*Your task*: According to the documentation of the Himawari finetuning dataset, how many spectral channels does the multispectral Himawari imagery in each sample have?

Back to Catalogue
TACO DATASET DOCUMENTATION

Cloud 3D - Himawari Finetuning Dataset

v0.1.0 cloud3d-finetune-himawari CC-BY-4.0

Description

Himawari finetuning subset from the Global 3D Cloud Reconstruction Dataset. Contains colocated pairs of Himawari-8/9 AHI geostationary imagery with CloudSat radar profiles for supervised 3D cloud structure reconstruction. Each sample includes: multispectral Himawari imagery (16 spectral channels + satellite/solar angles), CloudSat vertical profiles as ground truth, and a colocation mask indicating valid CloudSat footprint pixels. 256x256 pixel patches in Cloud-Optimized GeoTIFF format.

Dataset Overview

103 partitions 2015 - 2020 temporal coverage

Spatial Coverage

Click on any region to view partition details

Keywords

cloud microphysics 3d reconstruction geostationary satellites Himawari-8 Himawari-9 CloudSat remote sensing tropical cyclones deep learning

ML Tasks

regression foundation-model

TACO Structure (Root-Sibling Uniform Tree)

Hierarchical structure showing representative samples across levels. The "..." notation indicates additional samples following the same pattern. All samples at the same level share identical structure (RSUT constraint).

Hierarchy Details

Level Types Total Samples Sample IDs (preview)
Level 0 All FOLDER 57,373 Root level samples
Level 1 FILE + FILE 114,746 geo_patch, cloudsat_aligned

Metadata Fields by Level

These fields are available for querying with SQL when using TacoReader.

LEVEL0 (22 fields)
Field Name Type Description
id string Unique sample identifier within parent scope. Must be unique among siblings.
type string Sample type discriminator (FILE or FOLDER).
stac:crs string Coordinate reference system (WKT2, EPSG, or PROJ)
stac:tensor_shape list<item: int64> Raster dimensions [bands, height, width]
stac:geotransform list<item: double> GDAL affine transform
stac:time_start timestamp[us] Start timestamp (μs since Unix epoch, UTC)
stac:centroid binary Center point in EPSG:4326 (WKB)
stac:time_end timestamp[us] End timestamp (μs since Unix epoch, UTC)
stac:time_middle timestamp[us] Middle timestamp (μs since Unix epoch, UTC)
split string Dataset partition identifier (train, test, or validation)
cloud3d:cyclone bool Whether this sample is from a tropical cyclone observation
cloud3d:satellite string Geostationary satellite source (GOES, Himawari, MSG)
cloud3d:geostationary_id string Original geostationary satellite file identifier
cloud3d:cloudsat_id string CloudSat granule/profile identifier
cloud3d:has_flxhr bool Whether 2B-FLXHR radiative flux/heating rate data is available
majortom:code string MajorTOM spherical grid cell identifier (e.g., 0100km_0003U_0005R) with ~dist_km spacing
geoenrich:elevation float Mean elevation in meters (GLO-30 DEM)

*Listed records*:
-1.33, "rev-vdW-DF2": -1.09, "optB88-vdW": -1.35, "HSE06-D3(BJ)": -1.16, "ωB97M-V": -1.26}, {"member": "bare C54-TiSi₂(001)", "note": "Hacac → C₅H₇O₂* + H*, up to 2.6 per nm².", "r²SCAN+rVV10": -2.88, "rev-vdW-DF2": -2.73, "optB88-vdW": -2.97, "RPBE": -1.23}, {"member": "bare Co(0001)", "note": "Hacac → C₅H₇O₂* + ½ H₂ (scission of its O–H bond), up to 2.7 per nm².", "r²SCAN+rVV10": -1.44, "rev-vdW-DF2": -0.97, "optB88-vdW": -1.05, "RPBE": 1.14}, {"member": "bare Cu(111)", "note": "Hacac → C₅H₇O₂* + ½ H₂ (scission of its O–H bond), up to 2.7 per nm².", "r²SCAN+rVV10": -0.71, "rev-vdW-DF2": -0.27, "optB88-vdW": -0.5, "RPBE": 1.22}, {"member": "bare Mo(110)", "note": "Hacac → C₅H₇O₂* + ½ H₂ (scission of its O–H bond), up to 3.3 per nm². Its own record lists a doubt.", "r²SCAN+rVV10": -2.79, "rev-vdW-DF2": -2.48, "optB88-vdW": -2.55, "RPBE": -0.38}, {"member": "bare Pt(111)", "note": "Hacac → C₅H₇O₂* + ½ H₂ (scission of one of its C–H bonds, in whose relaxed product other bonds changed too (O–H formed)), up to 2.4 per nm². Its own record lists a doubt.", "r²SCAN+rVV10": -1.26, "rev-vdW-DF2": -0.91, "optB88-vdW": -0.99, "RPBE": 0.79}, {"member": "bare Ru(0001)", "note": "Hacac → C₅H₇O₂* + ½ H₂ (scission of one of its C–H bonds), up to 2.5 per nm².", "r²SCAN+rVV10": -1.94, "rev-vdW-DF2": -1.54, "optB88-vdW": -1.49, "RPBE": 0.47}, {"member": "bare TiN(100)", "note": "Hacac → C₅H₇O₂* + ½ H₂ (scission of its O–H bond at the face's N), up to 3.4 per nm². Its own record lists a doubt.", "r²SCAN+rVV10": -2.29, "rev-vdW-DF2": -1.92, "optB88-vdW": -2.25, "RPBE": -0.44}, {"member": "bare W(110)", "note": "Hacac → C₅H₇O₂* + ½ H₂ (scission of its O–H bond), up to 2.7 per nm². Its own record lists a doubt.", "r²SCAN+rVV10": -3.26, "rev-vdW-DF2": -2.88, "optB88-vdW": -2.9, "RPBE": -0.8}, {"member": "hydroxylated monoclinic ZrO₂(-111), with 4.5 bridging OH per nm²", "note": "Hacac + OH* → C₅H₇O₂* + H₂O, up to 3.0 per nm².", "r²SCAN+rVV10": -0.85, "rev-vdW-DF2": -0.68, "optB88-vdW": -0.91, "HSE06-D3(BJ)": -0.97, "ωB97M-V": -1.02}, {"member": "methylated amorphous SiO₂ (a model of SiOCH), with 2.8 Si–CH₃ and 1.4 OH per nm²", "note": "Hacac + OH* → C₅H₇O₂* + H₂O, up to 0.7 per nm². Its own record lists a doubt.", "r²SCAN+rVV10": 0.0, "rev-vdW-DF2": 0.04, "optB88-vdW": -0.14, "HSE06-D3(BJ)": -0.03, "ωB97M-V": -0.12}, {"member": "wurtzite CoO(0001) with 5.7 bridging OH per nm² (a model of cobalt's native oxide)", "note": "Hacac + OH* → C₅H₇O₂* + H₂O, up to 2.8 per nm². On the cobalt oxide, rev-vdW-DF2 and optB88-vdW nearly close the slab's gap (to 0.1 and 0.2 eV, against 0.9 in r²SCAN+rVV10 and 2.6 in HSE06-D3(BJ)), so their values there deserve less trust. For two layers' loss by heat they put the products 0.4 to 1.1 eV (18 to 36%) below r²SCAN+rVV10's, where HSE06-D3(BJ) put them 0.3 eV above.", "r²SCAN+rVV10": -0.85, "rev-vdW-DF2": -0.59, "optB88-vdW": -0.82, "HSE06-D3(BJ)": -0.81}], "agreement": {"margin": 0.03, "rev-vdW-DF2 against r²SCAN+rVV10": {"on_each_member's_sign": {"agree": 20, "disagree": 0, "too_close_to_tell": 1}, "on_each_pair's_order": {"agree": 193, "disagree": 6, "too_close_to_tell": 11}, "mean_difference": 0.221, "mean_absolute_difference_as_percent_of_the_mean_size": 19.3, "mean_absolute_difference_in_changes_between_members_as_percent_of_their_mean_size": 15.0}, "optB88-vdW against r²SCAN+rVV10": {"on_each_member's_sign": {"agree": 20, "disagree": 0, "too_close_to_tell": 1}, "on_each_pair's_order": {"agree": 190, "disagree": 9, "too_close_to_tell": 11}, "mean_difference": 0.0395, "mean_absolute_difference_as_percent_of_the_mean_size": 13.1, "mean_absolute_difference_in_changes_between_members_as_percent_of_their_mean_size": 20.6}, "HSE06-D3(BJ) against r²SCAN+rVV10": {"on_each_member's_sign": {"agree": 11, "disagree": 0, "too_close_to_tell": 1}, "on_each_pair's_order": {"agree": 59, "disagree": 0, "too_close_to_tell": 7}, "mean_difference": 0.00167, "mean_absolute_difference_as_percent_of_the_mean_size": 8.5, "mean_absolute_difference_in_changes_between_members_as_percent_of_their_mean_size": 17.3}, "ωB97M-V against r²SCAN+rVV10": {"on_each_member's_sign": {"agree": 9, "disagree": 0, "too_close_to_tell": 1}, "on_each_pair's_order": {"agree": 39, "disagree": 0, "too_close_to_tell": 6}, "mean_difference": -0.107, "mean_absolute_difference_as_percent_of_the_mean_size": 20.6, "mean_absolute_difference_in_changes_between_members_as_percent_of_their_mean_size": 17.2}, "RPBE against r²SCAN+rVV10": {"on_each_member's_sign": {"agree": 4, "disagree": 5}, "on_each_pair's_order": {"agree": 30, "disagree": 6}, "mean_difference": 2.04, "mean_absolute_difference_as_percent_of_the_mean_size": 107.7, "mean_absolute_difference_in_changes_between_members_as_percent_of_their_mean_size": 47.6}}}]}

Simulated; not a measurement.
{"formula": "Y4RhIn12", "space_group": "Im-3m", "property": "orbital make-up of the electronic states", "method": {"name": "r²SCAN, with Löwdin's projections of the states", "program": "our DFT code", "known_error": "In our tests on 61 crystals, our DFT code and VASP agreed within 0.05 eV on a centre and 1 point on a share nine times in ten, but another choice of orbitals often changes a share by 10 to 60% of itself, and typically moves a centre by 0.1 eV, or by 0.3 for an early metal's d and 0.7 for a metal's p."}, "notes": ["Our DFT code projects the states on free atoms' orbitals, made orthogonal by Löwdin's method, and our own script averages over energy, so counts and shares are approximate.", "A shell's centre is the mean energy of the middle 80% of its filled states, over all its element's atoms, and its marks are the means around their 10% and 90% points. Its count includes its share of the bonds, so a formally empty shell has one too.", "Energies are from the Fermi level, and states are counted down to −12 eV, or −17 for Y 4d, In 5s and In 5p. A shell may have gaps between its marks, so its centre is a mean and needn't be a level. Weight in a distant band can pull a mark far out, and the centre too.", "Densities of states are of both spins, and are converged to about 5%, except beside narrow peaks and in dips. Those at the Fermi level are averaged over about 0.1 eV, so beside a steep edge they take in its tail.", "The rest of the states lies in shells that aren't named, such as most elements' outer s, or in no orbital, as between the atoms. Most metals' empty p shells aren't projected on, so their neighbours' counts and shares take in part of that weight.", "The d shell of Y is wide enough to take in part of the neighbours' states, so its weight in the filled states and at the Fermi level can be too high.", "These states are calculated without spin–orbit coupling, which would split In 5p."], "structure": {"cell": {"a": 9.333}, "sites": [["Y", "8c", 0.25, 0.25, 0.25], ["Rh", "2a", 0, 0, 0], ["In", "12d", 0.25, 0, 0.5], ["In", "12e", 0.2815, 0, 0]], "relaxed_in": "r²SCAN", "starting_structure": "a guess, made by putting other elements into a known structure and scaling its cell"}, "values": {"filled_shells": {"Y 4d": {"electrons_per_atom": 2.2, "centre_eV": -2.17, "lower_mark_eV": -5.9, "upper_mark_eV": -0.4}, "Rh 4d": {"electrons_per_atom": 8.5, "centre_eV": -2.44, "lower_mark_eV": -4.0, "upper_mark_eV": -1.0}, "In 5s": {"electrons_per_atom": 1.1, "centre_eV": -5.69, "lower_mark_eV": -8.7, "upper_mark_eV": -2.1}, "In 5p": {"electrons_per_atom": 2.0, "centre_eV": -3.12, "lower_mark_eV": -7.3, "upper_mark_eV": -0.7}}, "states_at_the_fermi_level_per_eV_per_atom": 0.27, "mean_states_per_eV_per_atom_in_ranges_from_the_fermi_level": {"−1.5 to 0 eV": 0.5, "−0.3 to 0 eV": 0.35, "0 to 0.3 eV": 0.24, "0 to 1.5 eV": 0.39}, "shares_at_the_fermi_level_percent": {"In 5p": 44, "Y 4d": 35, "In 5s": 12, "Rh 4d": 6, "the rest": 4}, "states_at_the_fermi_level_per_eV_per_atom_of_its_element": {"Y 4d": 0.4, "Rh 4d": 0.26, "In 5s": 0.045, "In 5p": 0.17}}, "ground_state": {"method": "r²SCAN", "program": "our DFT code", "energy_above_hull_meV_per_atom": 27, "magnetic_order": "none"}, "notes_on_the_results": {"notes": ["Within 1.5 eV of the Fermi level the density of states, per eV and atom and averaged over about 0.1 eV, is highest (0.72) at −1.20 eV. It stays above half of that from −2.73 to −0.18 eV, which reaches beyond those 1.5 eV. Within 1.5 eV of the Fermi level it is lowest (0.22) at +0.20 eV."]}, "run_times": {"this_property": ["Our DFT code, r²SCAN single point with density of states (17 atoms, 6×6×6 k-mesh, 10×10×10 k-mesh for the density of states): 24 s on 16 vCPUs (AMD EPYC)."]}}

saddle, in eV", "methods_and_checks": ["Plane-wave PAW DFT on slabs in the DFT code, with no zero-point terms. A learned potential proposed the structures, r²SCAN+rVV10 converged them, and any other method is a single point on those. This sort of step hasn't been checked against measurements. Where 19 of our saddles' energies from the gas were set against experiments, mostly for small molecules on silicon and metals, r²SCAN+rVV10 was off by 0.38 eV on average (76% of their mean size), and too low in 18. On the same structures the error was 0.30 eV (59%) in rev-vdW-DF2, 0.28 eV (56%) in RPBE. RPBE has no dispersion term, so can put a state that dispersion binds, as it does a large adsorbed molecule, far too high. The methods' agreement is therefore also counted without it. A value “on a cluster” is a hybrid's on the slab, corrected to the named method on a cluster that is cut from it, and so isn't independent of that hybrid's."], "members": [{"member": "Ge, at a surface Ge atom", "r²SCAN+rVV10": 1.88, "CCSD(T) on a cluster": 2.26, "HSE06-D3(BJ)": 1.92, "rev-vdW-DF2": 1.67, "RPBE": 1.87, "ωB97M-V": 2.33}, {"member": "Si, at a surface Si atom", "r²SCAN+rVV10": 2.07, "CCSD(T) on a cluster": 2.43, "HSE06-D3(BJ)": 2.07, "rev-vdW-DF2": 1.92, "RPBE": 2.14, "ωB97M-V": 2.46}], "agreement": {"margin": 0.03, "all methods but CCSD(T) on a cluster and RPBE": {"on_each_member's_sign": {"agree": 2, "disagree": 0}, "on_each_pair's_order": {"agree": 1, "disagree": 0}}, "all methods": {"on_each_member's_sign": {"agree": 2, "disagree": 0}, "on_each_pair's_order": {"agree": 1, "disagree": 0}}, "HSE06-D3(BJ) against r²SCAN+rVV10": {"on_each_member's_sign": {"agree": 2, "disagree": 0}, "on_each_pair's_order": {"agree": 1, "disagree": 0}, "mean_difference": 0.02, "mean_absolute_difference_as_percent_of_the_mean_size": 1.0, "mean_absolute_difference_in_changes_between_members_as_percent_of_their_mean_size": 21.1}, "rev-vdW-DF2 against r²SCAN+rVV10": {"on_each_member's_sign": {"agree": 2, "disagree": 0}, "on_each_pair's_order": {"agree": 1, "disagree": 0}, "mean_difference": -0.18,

--

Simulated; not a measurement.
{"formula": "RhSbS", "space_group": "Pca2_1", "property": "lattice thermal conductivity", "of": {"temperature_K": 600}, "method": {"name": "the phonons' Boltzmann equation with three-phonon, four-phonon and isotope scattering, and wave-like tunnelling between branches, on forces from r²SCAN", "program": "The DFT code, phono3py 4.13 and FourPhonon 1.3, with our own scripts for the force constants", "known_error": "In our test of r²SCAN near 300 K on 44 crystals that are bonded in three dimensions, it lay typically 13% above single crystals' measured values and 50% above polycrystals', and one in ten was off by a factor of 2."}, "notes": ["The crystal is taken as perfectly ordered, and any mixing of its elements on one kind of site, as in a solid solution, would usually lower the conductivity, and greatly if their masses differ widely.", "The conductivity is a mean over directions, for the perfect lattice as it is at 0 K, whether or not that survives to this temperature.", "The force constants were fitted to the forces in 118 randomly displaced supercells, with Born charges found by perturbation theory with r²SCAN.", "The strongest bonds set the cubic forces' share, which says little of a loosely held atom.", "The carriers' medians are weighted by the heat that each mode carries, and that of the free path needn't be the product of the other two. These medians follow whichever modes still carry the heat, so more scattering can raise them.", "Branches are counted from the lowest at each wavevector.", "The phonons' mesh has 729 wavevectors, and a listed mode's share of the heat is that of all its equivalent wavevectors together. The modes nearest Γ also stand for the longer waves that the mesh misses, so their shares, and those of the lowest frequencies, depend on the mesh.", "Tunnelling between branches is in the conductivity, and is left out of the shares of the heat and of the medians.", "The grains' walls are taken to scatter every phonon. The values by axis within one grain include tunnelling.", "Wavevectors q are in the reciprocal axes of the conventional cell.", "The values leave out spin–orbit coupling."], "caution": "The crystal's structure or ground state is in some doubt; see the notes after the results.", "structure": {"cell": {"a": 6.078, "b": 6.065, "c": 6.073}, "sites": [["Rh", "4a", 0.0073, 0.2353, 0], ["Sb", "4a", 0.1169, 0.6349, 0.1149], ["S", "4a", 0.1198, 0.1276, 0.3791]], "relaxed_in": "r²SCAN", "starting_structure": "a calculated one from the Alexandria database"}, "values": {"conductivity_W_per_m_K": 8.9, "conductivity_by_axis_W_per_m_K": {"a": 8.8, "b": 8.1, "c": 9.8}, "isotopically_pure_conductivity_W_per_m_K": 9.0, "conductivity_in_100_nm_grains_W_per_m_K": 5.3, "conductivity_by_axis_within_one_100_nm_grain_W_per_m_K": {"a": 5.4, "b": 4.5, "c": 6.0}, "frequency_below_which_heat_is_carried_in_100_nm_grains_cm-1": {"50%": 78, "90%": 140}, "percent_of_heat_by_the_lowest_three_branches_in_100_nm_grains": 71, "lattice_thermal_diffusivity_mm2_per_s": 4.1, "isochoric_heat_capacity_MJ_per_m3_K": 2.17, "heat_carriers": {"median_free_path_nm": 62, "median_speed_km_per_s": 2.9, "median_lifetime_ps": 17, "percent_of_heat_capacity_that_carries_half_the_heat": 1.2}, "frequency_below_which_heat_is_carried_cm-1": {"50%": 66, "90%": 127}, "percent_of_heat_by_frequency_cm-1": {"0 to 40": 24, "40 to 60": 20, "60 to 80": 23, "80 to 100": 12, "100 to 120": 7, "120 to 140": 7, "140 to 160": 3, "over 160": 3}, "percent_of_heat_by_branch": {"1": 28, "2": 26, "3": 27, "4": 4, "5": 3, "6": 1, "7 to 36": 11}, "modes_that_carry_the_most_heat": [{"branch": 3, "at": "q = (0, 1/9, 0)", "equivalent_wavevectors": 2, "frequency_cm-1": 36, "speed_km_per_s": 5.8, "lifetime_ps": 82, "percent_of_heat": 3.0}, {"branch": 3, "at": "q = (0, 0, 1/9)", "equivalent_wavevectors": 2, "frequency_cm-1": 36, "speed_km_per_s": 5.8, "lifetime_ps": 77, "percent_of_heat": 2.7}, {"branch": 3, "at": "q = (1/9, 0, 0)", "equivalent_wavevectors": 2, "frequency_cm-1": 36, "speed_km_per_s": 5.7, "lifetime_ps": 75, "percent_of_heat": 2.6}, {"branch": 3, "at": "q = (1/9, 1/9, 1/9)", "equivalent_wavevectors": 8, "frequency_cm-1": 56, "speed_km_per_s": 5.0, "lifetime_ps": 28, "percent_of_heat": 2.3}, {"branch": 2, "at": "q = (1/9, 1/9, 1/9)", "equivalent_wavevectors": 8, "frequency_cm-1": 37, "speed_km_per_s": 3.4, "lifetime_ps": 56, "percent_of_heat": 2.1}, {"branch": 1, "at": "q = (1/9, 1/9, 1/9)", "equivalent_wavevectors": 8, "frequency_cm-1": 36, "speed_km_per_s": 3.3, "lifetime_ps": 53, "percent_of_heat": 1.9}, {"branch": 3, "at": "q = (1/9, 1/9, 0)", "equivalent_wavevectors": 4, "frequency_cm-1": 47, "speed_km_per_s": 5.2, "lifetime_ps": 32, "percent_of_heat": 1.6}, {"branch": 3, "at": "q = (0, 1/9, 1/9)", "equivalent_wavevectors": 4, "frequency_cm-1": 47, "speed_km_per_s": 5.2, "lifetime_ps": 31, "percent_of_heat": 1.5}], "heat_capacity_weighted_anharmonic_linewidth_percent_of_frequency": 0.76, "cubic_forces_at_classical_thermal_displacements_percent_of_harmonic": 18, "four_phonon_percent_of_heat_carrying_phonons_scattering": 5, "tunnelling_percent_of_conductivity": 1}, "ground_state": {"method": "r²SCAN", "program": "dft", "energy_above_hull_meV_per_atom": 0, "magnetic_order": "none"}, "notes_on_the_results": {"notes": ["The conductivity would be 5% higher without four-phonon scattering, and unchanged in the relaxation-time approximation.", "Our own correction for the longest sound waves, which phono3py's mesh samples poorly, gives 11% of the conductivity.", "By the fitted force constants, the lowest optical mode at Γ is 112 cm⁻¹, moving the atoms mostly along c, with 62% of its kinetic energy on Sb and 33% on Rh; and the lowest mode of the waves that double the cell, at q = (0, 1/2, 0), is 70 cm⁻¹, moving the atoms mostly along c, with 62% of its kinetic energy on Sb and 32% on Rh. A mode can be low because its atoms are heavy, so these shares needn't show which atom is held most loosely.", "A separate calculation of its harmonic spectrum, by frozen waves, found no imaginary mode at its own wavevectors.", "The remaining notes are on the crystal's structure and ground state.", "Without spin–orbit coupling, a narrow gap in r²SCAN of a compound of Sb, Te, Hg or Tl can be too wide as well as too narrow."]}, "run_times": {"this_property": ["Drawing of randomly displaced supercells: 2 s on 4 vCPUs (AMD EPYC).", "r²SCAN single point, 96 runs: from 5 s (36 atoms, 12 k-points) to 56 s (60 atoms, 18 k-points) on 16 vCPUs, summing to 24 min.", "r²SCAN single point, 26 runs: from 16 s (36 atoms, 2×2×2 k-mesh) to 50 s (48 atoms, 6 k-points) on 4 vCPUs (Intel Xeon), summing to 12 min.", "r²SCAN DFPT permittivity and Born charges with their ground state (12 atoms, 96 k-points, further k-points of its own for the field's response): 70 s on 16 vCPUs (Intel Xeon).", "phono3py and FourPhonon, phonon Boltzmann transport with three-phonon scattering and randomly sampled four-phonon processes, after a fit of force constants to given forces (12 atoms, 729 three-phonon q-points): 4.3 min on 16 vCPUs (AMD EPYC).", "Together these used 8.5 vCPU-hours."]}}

---

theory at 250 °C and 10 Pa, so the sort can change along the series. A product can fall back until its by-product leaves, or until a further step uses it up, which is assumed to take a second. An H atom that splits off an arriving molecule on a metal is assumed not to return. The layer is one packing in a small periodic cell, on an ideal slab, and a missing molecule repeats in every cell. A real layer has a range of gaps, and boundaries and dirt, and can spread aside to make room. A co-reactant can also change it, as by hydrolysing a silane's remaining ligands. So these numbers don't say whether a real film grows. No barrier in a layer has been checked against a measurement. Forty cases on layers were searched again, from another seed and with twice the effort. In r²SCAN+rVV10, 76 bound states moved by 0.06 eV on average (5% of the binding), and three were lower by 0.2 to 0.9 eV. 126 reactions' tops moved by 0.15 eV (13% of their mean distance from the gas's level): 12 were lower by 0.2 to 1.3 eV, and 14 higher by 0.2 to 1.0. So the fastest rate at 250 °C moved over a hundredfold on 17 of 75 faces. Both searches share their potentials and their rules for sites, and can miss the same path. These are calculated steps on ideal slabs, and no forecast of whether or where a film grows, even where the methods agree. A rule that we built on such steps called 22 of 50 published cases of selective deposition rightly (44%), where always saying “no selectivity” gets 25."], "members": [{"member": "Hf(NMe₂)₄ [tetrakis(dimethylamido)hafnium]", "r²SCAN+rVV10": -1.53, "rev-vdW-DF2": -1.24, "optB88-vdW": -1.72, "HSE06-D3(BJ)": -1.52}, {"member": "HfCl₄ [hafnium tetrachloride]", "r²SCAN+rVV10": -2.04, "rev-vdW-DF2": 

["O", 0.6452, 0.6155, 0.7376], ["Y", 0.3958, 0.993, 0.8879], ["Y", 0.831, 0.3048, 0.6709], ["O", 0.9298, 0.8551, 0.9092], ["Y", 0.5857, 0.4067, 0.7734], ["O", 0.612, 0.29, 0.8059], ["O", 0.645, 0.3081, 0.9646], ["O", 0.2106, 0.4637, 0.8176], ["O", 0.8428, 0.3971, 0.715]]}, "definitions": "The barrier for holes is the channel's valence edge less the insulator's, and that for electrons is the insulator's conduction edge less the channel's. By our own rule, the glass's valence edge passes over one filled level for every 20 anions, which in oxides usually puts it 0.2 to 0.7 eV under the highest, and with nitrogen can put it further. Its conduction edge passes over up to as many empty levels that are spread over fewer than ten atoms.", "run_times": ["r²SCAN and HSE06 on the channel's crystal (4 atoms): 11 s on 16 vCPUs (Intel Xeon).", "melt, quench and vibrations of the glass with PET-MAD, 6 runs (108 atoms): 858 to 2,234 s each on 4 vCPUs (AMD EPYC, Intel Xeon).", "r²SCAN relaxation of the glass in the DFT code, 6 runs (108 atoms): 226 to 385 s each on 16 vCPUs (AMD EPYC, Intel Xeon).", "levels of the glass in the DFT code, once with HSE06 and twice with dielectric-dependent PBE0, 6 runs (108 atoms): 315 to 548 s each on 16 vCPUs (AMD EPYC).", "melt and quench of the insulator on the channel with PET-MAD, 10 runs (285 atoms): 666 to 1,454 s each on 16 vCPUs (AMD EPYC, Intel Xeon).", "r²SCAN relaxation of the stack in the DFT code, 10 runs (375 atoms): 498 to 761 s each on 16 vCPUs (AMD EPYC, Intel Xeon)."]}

*Task answer*: 16 spectral channels